## What the task asks
Would you please copy exactly the line with "N 6.228 3.581 -0.579" and all lines that follow it in the data below, through the last one?

Saved data entries:

————

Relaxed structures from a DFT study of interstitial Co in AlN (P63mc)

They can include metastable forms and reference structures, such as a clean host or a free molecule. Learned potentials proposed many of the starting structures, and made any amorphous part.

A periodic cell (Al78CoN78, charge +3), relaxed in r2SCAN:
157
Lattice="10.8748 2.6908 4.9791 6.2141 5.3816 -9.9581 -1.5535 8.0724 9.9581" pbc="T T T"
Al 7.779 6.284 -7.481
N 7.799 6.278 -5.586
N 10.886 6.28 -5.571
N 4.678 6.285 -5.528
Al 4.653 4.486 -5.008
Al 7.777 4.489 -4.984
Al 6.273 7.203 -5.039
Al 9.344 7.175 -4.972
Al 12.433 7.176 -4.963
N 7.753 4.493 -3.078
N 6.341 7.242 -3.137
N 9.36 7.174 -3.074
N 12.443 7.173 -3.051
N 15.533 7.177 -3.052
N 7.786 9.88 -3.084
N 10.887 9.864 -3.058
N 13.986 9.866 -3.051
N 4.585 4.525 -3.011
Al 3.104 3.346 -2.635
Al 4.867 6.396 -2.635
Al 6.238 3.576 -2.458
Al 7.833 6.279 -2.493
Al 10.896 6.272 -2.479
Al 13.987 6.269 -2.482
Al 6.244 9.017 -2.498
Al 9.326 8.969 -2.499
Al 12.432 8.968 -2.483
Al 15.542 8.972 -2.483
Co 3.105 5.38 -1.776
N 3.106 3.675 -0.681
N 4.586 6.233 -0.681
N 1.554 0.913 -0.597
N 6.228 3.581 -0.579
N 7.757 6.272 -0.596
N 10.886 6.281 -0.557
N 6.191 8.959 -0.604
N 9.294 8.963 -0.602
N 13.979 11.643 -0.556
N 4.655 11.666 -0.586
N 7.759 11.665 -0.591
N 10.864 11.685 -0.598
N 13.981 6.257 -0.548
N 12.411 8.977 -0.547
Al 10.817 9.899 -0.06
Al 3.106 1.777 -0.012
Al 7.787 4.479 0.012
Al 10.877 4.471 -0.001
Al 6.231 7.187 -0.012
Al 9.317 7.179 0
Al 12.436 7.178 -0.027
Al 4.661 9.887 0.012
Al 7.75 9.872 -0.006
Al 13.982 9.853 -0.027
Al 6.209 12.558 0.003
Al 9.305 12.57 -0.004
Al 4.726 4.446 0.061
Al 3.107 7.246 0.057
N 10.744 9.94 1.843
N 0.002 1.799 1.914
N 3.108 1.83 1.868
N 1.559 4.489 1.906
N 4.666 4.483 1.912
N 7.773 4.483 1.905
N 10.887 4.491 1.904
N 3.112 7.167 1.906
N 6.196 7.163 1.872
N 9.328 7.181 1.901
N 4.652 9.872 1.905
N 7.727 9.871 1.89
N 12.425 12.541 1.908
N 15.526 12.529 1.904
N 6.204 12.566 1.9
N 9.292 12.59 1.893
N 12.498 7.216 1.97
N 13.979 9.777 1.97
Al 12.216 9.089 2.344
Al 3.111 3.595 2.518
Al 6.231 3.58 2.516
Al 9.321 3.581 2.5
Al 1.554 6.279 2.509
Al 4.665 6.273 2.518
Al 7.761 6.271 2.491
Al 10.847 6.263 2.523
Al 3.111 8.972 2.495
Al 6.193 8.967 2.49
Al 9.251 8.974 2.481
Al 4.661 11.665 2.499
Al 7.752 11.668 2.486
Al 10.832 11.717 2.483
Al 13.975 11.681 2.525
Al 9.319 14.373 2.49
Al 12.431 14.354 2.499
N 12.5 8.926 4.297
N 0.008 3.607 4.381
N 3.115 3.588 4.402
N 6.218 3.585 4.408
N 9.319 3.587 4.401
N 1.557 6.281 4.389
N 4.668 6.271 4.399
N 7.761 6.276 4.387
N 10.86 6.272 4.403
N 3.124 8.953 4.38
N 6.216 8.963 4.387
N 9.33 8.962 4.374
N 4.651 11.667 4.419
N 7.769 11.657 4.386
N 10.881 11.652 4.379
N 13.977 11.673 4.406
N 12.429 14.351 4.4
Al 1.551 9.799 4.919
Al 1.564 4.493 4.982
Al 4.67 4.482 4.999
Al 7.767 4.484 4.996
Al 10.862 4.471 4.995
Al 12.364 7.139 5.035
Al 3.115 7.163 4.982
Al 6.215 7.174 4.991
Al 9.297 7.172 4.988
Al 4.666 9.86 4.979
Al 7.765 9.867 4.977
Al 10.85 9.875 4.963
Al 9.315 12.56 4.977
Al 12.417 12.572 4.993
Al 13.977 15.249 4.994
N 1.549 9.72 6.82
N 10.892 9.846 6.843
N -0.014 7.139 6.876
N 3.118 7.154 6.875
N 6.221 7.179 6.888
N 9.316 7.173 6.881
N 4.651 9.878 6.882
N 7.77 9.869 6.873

————

## Solution to this problem
N 6.228 3.581 -0.579
N 7.757 6.272 -0.596
N 10.886 6.281 -0.557
N 6.191 8.959 -0.604
N 9.294 8.963 -0.602
N 13.979 11.643 -0.556
N 4.655 11.666 -0.586
N 7.759 11.665 -0.591
N 10.864 11.685 -0.598
N 13.981 6.257 -0.548
N 12.411 8.977 -0.547
Al 10.817 9.899 -0.06
Al 3.106 1.777 -0.012
Al 7.787 4.479 0.012
Al 10.877 4.471 -0.001
Al 6.231 7.187 -0.012
Al 9.317 7.179 0
Al 12.436 7.178 -0.027
Al 4.661 9.887 0.012
Al 7.75 9.872 -0.006
Al 13.982 9.853 -0.027
Al 6.209 12.558 0.003
Al 9.305 12.57 -0.004
Al 4.726 4.446 0.061
Al 3.107 7.246 0.057
N 10.744 9.94 1.843
N 0.002 1.799 1.914
N 3.108 1.83 1.868
N 1.559 4.489 1.906
N 4.666 4.483 1.912
N 7.773 4.483 1.905
N 10.887 4.491 1.904
N 3.112 7.167 1.906
N 6.196 7.163 1.872
N 9.328 7.181 1.901
N 4.652 9.872 1.905
N 7.727 9.871 1.89
N 12.425 12.541 1.908
N 15.526 12.529 1.904
N 6.204 12.566 1.9
N 9.292 12.59 1.893
N 12.498 7.216 1.97
N 13.979 9.777 1.97
Al 12.216 9.089 2.344
Al 3.111 3.595 2.518
Al 6.231 3.58 2.516
Al 9.321 3.581 2.5
Al 1.554 6.279 2.509
Al 4.665 6.273 2.518
Al 7.761 6.271 2.491
Al 10.847 6.263 2.523
Al 3.111 8.972 2.495
Al 6.193 8.967 2.49
Al 9.251 8.974 2.481
Al 4.661 11.665 2.499
Al 7.752 11.668 2.486
Al 10.832 11.717 2.483
Al 13.975 11.681 2.525
Al 9.319 14.373 2.49
Al 12.431 14.354 2.499
N 12.5 8.926 4.297
N 0.008 3.607 4.381
N 3.115 3.588 4.402
N 6.218 3.585 4.408
N 9.319 3.587 4.401
N 1.557 6.281 4.389
N 4.668 6.271 4.399
N 7.761 6.276 4.387
N 10.86 6.272 4.403
N 3.124 8.953 4.38
N 6.216 8.963 4.387
N 9.33 8.962 4.374
N 4.651 11.667 4.419
N 7.769 11.657 4.386
N 10.881 11.652 4.379
N 13.977 11.673 4.406
N 12.429 14.351 4.4
Al 1.551 9.799 4.919
Al 1.564 4.493 4.982
Al 4.67 4.482 4.999
Al 7.767 4.484 4.996
Al 10.862 4.471 4.995
Al 12.364 7.139 5.035
Al 3.115 7.163 4.982
Al 6.215 7.174 4.991
Al 9.297 7.172 4.988
Al 4.666 9.86 4.979
Al 7.765 9.867 4.977
Al 10.85 9.875 4.963
Al 9.315 12.56 4.977
Al 12.417 12.572 4.993
Al 13.977 15.249 4.994
N 1.549 9.72 6.82
N 10.892 9.846 6.843
N -0.014 7.139 6.876
N 3.118 7.154 6.875
N 6.221 7.179 6.888
N 9.316 7.173 6.881
N 4.651 9.878 6.882
N 7.77 9.869 6.873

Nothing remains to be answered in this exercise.